## Activity:
Use the article on regular expressions to answer these questions.
1. Which two DOS wildcards does it give as an example?
2. With which version of Javascript does support for regular expressions start?
3. Which way of defining a regular expression is compiled at load of the script?

## Passage provided:
Author: liorean (evolt@liorean.f2o.org); 09/09/2002; found in Code, 4umi edited.
Regular expressions are patterns of characters, character sequences that may of may not occur in
a given textual content. Take for example the DOS wildcards ? and
* when searching for a file which have been commonly used since
computers became mainstream articles. That is a kind of very limited subset of RegExp. For instance, if you want to find all
files beginning with foo, followed by 1 to 4 random
characters, and ending with .txt, you can't do that with
the usual DOS wildcards. RegExp, on the other hand, could handle that and much
more complicated patterns.
Regular expressions are, in short, a way to effectively handle data, search and replace strings, and provide extended string handling. Often a regular expression can in itself provide string handling that other functionalities such as the built-in string methods and properties can only do if you use them in a complicated function or loop.
Various programming languages implement regular expressions, with some differences between them. In Javascript, support starts with version 1.2, which comes with Internet Explorer 4 and better, and Netscape 4 and better.
There are two ways of defining regular expressions in Javascript: one through an object constructor and one through a literal. The object can be changed at runtime, but the literal is compiled at load of the script, and provides better performance. So the literal is the best to use with known regular expressions, but the constructor allows for dynamically constructed regular expressions such as those from user input. In almost all cases you can use either way to define a regular expression, and they will be handled in exactly the same way no matter how you declare them.

## Extracted information:

Crystal record: Mo3SnTe8 (Pmm2)

This crystal was derived from Mo3SnS8 (Pmm2; itself made from MoS2 by substitution) by replacing S by Te.

The geometry is from rev-vdW-DF2 (VASP, 450 eV cutoff) under symmetry constraints.

Computing times, on virtual CPUs of a shared server
Method | k-points | One run
rev-vdW-DF2 (VASP) | 9×2×5 | 2.4 min on 6 CPUs
SCAN (VASP) | 9×2×5 | 7.3 min on 8 CPUs
One run is the wall time to compute the 12-atom cell from scratch, at fixed geometry with those k-points, plus any analysis of its bands, orbitals and charges, which differs between methods.

A machine-learned potential finds that this structure, once disturbed, distorts and gains at least 6 meV per atom. The density of states is a broadened average over interpolated bands, and can be 20% or more from the value at the Fermi level itself.

data_Mo3SnTe8
_symmetry_space_group_name_H-M 'Pmm2'
_symmetry_Int_Tables_number 25
_cell_length_a 3.512
_cell_length_b 15.24
_cell_length_c 6.091
_cell_angle_alpha 90
_cell_angle_beta 90
_cell_angle_gamma 90
loop_
_atom_site_label
_atom_site_fract_x
_atom_site_fract_y
_atom_site_fract_z
Te1 0.5 0.1136 0.2836
Te2 0 0.3793 0.1955
Te3 0 0.1659 0.8462
Te4 0.5 0.3814 0.6935
Mo1 0.5 0.5 0.3586
Mo2 0 0 0.053
Mo3 0 0.5 0.8643
Sn1 0.5 0 0.6864

Method | Formation energy (eV/atom) | Volume per atom (Å³) | Density of states within 0.4 eV of E_F (states/eV per atom)
rev-vdW-DF2 | −0.113 | 27.17 | 0.39

It has no band gap in rev-vdW-DF2, and the states at the Fermi level are mainly Te p and Mo d.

Computed properties of Rb2ZrClI2Br3 (Fmm2)

This crystal was derived from Rb2ZrClBr5 (I4mm) by replacing 40% of the Br by I in an ordered pattern.

Structure relaxed by HSE06 in our DFT code. Relaxed separately: r2SCAN (our DFT code), r2SCAN+rVV10+SOC (our DFT code) and the machine-learned potential PET-MAD-S 1.6.

Computing times, on virtual CPUs of a shared AMD EPYC server
Method | k-points | One run
HSE06 (our DFT code) | 3×3×3 | 64 s on 2 CPUs
r2SCAN (our DFT code) | 5×5×5 | 1.9 min on 1 CPU
mBEEF (VASP) | 5×5×5 | not given
r2SCAN+rVV10+SOC (our DFT code) | 5×5×5 | 1.9 min on 2 CPUs
B3PW91 (VASP) | 2×2×2 | not given
PET-MAD-S 1.6 | n/a | under 1 s on 1 CPU
One run is the wall time to compute the 9-atom cell from scratch, at fixed geometry with those k-points, plus any analysis of its bands, orbitals and charges, which differs between methods. Semilocal runs correct the energies, forces and stresses of HSE06 (our DFT code) and B3PW91 (VASP) for a coarse k-mesh, and a single run's time leaves them out.

A machine-learned potential finds that this structure, once disturbed, distorts and gains at least 6 meV per atom. The formation energy's elemental references include the Br2 molecule and the I2 molecule.

The crystal is orthorhombic (Fmm2). Its primitive cell in extended XYZ format, in Å:
9
Lattice="-3.9486 3.9486 5.4582 3.9486 -3.9486 5.4582 4.0613 4.0613 -5.4582" pbc="T T T"
Cl 0 0 10.637
Br 0 0 5.587
Br -1.853 1.853 8.191
Br 1.853 -1.853 8.191
I 2.044 2.044 -2.741
I 2.018 2.018 2.717
Rb 4.005 0.056 5.448
Rb 0.056 4.005 5.448
Zr 0 0 8.204

Zr has 3 Br at 2.62, 1 Cl at 2.43 and 2 I at 2.89 Å.

Property | Method and value
Band gap (eV) | HSE06 gives 3.31, r2SCAN gives 2.55, r2SCAN+rVV10+SOC gives 2.26
Formation energy (eV/atom) | HSE06 gives −1.758, r2SCAN gives −1.894, r2SCAN+rVV10+SOC gives −1.970, PET-MAD-S 1.6 gives −1.901
Volume per atom (Å³) | HSE06 gives 38.90, r2SCAN gives 37.51, r2SCAN+rVV10+SOC gives 35.60, PET-MAD-S 1.6 gives 37.14
Harmonic-mean hole mass (m_e) | r2SCAN gives 0.94, r2SCAN+rVV10+SOC gives 0.84

In HSE06 the gap is nearly direct. LDA in the program VASP disagrees on the volume per atom, giving 32.85 Å³.

At 0 K, HSE06 finds it unstable, with imaginary vibration at the zone centre (down to 27i cm⁻¹).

YMnS3 (Pm-3m)

YMnS3 was modelled from YTiS3 (Pm-3m; itself made from LaAlO3 by substitution) by replacing Ti by Mn.

The geometry is from PBEsol (VASP, 500 eV cutoff) under symmetry constraints. Values from the machine-learned potential PET-OMat-S follow a separate relaxation.

Computing times, on virtual CPUs of a shared server
Method | k-points | One run
PBEsol (VASP) | 8×8×8 | 3.9 min on 1 CPU
PET-OMat-S | n/a | under 1 s on 1 CPU
One run is the wall time to compute the 5-atom cell from scratch, at fixed geometry with those k-points, plus any analysis of its bands, orbitals and charges, which differs between methods.

A machine-learned potential finds that this structure, once disturbed, distorts and gains at least 416 meV per atom. The density of states is a broadened average over interpolated bands, and can be 20% or more from the value at the Fermi level itself. The formation energy's elemental references include antiferromagnetic fcc Mn and the S8 molecule. Bulk YMnS3 was computed with parallel spins. At its relaxed geometry under PBEsol, the lower of two antiparallel starts ends about 70 meV per magnetic atom higher, and no other order was tried.

Property | Method and value
Formation energy (eV/atom) | PBEsol gives −0.982, PET-OMat-S gives −0.933
Spin moment per atom (μB) | PBEsol gives 0.73
Volume per atom (Å³) | PBEsol gives 18.47, PET-OMat-S gives 19.36
Bulk modulus (GPa) | PET-OMat-S gives 59
Density of states at E_F (states/eV per atom) | PBEsol gives 0.27

It has no band gap in PBEsol, and the states at the Fermi level are mainly Mn d and S p.

At 0 K, PET-OMat-S finds it unstable, with imaginary vibration at the zone centre (down to 167i cm⁻¹).

{"space_group": "Pm-3m (No. 221)", "abc_angstrom": [4.52, 4.52, 4.52], "angles": [90, 90, 90], "sites": [["S", "3d", 0, 0, 0.5], ["Mn", "1a", 0, 0, 0], ["Y", "1b", 0.5, 0.5, 0.5]]}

## Result of the task:
1. The two DOS wildcards given are ? and *.
2. Support starts with version 1.2.
3. The literal is compiled at load of the script.